• **Excerpt provided**
From: Dan Williams <dan.j.williams@intel.com>
To: Neil Brown <neilb@suse.de>
Cc: "linux-raid@vger.kernel.org" <linux-raid@vger.kernel.org>
Subject: Re: [md PATCH 4/4] async_tx: fix asynchronous raid6 recovery for ddf layouts
Date: Wed, 21 Oct 2009 17:42:14 -0700 [thread overview]
Message-ID: <1256172134.11089.3.camel@dwillia2-linux.ch.intel.com> (raw)
In-Reply-To: <19167.39058.385807.420558@notabene.brown>
On Wed, 2009-10-21 at 16:26 -0700, Neil Brown wrote:
> Thanks for these Dan. I have pulled them and will ask Linus to pull
> them shortly.
>
> I'm a little concerned about the following patch though. While it
> looks like it is probably correct, it seems to be creating some rather
> complex code.
>
> How hard would it be do simply scan the src_ptrs list for non-NULL
> entries and if there are 0 or 1 of them, handle them with special case
> code, rather than carrying around the 'is_ddf' flag and so forth??
>
To be honest I did not really like the 'is_ddf' flag either. How about
the following totally untested cleanup?
crypto/async_tx/async_raid6_recov.c | 142 +++++++++++++++--------------------
crypto/async_tx/raid6test.c | 6 -
drivers/md/raid5.c | 6 -
include/linux/async_tx.h | 6 -
4 files changed, 67 insertions(+), 93 deletions(-)
diff --git a/crypto/async_tx/async_raid6_recov.c b/crypto/async_tx/async_raid6_recov.c
index 54b39d2..9fdd824 100644
--- a/crypto/async_tx/async_raid6_recov.c
+++ b/crypto/async_tx/async_raid6_recov.c
@@ -131,8 +131,8 @@ async_mult(struct page *dest, struct page *src, u8 coef, size_t len,
}
static struct dma_async_tx_descriptor *
-__2data_recov_4(size_t bytes, int faila, int failb, struct page **blocks,
- bool is_ddf, struct async_submit_ctl *submit)
+__2data_recov_4(int disks, size_t bytes, int faila, int failb,
+ struct page **blocks, struct async_submit_ctl *submit)
{
struct dma_async_tx_descriptor *tx = NULL;
struct page *p, *q, *a, *b;
@@ -143,13 +143,8 @@ __2data_recov_4(size_t bytes, int faila, int failb, struct page **blocks,
void *cb_param = submit->cb_param;
void *scribble = submit->scribble;
- if (is_ddf) {
- p = blocks[6-2];
- q = blocks[6-1];
- } else {
- p = blocks[4-2];
- q = blocks[4-1];
- }
+ p = blocks[disks-2];
+ q = blocks[disks-1];
a = blocks[faila];
b = blocks[failb];
@@ -175,8 +170,8 @@ __2data_recov_4(size_t bytes, int faila, int failb, struct page **blocks,
}
static struct dma_async_tx_descriptor *
-__2data_recov_5(size_t bytes, int faila, int failb, struct page **blocks,
- bool is_ddf, struct async_submit_ctl *submit)

• **Action item**
Using the email on asynchronous raid6 recovery, answer these questions briefly.
(a) Which mailing list address appears on the Cc line?
(b) What does the quoted message suggest scanning for non-NULL entries?
(c) According to the summary of changed files, how many insertions and how many deletions are there in total?

• **Given records**
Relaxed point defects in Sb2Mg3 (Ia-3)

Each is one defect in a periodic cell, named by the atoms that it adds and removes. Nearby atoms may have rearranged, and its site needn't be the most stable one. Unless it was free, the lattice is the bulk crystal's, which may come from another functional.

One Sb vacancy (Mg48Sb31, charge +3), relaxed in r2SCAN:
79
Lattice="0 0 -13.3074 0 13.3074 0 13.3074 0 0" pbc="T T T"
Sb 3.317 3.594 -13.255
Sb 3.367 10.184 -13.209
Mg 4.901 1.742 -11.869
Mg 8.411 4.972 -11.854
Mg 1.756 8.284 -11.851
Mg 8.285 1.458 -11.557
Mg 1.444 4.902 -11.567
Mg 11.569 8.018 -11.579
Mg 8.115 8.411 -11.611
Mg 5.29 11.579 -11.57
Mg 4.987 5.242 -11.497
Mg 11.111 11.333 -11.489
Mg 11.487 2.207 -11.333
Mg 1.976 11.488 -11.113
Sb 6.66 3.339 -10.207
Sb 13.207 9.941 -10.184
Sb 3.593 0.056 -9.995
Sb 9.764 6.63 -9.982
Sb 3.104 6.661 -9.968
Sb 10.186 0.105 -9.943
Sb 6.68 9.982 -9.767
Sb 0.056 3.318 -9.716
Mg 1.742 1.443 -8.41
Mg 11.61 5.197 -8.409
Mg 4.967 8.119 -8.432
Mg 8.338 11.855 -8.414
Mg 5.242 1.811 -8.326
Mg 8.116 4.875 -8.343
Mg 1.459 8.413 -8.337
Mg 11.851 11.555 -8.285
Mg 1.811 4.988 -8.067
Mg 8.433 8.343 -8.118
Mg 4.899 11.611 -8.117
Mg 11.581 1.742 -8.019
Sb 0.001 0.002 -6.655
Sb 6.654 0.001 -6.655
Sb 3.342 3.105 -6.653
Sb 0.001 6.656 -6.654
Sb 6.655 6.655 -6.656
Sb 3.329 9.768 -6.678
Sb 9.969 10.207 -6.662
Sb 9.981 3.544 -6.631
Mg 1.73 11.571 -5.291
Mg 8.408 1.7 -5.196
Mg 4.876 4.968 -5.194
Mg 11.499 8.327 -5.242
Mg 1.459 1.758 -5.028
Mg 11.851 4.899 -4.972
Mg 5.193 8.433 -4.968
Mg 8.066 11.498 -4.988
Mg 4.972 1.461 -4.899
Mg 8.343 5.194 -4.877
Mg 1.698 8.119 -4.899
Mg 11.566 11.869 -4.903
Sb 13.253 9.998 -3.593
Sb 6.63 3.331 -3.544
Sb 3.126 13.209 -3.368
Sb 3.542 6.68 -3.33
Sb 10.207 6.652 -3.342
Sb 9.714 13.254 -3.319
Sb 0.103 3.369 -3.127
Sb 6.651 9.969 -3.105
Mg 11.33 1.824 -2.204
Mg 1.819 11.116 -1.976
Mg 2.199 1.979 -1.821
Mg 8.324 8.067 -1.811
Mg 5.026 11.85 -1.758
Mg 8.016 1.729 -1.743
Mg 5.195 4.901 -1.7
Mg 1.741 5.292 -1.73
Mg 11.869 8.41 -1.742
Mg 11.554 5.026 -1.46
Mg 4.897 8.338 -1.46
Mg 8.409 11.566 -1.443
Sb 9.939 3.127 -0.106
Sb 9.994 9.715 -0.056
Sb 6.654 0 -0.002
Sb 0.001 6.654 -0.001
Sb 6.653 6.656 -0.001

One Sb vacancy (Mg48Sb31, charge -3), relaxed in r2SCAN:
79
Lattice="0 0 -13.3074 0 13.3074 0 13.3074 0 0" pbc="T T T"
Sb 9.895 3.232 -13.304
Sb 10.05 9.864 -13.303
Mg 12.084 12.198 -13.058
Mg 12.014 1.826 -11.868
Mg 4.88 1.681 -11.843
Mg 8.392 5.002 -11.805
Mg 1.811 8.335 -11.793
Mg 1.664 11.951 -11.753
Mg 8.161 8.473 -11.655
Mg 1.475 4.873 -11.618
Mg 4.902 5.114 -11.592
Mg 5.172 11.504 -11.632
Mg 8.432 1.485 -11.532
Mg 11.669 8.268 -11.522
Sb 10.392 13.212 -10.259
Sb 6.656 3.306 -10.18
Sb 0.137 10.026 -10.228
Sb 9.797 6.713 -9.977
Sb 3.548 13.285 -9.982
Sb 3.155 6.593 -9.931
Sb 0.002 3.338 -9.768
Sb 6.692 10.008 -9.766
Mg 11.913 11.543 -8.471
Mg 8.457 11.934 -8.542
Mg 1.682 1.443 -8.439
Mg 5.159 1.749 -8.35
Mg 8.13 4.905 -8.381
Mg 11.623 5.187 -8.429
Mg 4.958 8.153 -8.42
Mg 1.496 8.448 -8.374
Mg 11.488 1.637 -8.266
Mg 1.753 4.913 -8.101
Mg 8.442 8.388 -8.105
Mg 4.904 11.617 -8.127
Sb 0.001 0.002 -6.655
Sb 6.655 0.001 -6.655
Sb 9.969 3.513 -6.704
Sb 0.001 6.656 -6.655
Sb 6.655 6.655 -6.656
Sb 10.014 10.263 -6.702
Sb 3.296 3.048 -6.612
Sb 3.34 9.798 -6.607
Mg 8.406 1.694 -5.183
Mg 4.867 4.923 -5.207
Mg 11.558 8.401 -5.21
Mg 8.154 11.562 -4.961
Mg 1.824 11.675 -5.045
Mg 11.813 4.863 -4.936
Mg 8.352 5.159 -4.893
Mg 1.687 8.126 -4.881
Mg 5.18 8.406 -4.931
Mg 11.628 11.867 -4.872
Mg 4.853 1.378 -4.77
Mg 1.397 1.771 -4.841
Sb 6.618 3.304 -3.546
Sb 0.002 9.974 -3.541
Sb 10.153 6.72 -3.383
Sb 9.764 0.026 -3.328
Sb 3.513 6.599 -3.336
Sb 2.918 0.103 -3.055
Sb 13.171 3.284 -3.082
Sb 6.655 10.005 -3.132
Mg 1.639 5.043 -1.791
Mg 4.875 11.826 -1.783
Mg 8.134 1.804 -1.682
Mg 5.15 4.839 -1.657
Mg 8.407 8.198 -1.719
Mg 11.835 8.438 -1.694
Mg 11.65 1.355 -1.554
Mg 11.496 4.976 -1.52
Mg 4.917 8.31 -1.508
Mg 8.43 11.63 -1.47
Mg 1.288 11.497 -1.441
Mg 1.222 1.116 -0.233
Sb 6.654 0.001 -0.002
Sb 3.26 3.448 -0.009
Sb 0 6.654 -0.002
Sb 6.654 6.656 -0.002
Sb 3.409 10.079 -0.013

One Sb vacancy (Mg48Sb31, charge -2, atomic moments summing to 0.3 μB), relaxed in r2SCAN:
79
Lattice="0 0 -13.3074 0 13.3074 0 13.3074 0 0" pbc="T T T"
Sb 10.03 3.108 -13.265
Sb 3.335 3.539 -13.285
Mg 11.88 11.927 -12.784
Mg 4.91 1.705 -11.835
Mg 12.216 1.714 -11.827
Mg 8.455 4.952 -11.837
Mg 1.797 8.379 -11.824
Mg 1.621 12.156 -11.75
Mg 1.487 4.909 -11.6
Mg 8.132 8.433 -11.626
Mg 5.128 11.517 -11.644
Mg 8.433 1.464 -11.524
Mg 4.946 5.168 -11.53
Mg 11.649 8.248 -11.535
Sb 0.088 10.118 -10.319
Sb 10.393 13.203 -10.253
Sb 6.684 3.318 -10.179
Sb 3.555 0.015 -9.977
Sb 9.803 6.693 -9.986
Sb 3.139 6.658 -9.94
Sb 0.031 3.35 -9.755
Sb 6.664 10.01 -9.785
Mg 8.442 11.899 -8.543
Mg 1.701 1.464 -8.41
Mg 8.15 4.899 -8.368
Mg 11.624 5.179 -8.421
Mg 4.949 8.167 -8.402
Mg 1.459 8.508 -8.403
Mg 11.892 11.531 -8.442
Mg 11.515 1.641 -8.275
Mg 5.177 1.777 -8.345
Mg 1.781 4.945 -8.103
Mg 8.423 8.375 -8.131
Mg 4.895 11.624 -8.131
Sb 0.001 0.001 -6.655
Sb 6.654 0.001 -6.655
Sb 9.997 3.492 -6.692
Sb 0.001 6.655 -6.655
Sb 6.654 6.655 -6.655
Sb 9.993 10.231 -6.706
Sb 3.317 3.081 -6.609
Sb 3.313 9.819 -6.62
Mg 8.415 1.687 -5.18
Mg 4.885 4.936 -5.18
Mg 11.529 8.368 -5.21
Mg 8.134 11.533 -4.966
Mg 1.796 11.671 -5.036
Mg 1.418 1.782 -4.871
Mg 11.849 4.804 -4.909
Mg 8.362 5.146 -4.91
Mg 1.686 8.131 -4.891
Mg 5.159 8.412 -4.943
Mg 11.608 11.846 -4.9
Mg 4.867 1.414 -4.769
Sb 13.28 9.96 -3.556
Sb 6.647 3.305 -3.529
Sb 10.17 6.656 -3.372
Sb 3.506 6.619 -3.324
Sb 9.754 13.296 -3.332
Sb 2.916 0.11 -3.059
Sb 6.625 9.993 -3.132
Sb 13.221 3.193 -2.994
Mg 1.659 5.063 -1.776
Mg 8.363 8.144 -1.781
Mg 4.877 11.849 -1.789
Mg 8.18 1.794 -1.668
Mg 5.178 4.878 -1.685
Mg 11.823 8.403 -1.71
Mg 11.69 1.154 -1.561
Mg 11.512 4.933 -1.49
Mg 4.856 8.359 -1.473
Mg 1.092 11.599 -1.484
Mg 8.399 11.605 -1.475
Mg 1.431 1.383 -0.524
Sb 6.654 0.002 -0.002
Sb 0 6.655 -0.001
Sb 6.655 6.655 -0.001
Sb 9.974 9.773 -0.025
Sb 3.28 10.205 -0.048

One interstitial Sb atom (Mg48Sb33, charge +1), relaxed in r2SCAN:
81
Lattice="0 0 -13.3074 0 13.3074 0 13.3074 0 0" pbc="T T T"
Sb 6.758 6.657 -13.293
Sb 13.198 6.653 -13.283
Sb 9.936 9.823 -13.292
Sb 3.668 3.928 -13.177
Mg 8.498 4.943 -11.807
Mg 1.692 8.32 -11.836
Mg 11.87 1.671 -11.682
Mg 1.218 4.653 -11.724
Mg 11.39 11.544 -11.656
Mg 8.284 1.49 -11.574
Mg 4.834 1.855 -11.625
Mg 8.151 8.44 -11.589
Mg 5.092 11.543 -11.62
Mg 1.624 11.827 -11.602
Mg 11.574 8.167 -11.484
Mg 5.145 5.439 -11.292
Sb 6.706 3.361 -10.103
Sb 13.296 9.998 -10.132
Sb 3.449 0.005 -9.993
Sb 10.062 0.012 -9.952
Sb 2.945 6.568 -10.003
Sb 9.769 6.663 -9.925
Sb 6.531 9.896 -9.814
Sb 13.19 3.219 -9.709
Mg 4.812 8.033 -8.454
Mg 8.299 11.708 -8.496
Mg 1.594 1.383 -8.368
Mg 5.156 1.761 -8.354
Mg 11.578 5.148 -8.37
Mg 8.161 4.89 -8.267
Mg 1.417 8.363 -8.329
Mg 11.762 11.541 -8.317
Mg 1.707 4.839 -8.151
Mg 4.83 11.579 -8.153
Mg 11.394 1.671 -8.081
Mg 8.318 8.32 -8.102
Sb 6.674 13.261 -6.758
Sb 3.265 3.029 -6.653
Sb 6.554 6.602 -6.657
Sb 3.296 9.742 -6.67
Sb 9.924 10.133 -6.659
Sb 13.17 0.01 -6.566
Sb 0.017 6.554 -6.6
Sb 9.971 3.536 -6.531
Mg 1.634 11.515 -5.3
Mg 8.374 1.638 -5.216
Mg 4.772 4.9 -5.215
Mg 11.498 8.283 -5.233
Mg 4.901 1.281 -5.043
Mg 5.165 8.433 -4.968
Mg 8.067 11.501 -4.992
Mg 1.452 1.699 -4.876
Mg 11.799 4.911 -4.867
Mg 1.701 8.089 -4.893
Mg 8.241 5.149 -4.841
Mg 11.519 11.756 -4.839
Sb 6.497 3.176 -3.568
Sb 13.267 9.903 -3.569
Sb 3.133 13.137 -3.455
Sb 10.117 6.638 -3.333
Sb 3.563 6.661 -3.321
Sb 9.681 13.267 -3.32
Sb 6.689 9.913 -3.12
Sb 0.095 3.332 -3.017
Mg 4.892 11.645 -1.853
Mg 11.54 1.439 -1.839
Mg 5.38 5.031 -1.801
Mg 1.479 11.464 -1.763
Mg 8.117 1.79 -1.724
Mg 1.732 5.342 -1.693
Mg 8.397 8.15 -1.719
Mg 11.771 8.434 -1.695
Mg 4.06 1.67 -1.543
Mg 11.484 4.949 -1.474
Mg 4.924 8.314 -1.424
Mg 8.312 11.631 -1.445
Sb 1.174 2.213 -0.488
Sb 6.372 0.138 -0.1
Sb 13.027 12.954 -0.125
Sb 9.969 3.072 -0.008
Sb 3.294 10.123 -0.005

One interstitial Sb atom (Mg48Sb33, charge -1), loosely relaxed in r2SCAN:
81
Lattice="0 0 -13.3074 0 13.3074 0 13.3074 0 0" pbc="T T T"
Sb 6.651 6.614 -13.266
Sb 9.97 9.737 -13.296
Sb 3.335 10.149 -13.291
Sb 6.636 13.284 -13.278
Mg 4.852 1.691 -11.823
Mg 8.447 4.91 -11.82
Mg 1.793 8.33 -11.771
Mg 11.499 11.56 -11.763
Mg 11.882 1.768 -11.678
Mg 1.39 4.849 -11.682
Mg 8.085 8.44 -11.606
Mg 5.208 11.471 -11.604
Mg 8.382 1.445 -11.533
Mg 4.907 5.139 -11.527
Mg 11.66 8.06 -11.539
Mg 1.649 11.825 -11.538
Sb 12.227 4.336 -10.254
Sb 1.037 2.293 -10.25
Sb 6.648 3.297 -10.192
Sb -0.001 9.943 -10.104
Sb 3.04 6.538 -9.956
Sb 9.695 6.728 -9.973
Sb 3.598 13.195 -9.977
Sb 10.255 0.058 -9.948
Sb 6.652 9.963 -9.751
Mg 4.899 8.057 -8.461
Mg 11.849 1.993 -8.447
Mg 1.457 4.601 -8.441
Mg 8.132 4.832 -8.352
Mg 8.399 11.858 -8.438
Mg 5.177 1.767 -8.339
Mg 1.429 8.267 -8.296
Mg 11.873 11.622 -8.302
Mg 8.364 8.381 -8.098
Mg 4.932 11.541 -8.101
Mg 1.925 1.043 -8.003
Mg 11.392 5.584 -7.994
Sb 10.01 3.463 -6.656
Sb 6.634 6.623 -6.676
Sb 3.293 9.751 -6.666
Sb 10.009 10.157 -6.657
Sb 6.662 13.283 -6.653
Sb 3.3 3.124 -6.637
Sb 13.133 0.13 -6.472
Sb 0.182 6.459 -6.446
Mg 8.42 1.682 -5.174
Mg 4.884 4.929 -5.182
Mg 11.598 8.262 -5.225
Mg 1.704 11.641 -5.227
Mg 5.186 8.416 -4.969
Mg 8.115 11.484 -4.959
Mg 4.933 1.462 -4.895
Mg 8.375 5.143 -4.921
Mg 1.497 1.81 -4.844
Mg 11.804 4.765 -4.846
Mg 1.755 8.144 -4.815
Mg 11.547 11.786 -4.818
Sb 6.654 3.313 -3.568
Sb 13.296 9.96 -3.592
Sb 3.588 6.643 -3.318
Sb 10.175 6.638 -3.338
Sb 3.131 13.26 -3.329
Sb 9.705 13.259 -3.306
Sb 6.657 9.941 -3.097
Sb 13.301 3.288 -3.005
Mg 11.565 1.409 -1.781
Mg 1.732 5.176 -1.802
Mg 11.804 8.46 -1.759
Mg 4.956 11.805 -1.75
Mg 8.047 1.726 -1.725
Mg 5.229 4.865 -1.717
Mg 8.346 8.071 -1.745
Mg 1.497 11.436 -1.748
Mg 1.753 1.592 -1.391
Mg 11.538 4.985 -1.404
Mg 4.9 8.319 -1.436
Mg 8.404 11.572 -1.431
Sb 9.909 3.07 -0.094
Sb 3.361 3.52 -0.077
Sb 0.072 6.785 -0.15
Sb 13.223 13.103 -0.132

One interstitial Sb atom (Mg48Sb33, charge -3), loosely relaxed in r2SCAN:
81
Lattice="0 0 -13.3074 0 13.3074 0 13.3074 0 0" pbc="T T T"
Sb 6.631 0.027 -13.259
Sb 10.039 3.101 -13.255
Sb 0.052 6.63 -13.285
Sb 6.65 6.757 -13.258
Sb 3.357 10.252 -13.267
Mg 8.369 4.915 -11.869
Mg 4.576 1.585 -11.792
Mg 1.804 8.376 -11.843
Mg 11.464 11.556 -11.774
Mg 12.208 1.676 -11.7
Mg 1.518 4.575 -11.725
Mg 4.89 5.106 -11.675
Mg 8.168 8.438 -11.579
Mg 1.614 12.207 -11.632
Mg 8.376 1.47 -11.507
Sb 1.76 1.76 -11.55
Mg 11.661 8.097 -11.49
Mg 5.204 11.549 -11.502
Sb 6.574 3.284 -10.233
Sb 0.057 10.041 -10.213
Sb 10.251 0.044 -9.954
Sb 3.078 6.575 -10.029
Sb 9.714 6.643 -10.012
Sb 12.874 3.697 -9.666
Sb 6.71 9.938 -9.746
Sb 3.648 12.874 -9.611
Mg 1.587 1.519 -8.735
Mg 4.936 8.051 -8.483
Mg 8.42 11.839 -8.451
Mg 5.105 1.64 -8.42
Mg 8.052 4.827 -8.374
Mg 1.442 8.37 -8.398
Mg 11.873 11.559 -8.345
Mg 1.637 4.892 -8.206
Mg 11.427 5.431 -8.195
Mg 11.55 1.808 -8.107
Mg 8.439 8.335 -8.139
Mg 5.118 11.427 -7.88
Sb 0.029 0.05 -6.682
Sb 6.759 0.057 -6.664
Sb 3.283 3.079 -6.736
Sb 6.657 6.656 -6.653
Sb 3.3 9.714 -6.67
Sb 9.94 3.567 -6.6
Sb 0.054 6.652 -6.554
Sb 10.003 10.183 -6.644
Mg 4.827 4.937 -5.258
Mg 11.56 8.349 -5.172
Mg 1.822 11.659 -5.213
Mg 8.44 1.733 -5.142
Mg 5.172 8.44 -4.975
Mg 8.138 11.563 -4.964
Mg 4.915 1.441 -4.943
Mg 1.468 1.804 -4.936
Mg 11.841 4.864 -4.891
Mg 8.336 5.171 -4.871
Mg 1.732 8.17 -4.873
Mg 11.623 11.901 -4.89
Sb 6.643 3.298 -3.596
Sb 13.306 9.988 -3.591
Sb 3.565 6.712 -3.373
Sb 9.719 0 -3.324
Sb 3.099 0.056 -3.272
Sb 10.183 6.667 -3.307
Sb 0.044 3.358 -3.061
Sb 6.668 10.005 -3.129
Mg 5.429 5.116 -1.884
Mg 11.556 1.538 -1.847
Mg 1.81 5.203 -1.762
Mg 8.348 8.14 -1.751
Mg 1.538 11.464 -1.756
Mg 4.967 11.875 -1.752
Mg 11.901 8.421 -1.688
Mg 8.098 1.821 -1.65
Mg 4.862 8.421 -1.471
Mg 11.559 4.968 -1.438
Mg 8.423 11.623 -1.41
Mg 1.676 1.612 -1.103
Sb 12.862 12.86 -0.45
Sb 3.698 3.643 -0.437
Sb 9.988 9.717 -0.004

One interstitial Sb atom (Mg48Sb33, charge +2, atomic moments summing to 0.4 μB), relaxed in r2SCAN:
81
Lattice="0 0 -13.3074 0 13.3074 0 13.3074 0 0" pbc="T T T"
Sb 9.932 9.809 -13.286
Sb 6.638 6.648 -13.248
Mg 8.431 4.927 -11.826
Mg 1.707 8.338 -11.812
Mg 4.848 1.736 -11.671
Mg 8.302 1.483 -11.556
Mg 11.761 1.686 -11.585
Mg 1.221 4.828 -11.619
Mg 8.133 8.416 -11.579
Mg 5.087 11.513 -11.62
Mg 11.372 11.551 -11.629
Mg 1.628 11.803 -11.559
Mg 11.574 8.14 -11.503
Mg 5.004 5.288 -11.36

• **Task solution**
(a) linux-raid@vger.kernel.org
(b) The src_ptrs list
(c) 67 insertions and 93 deletions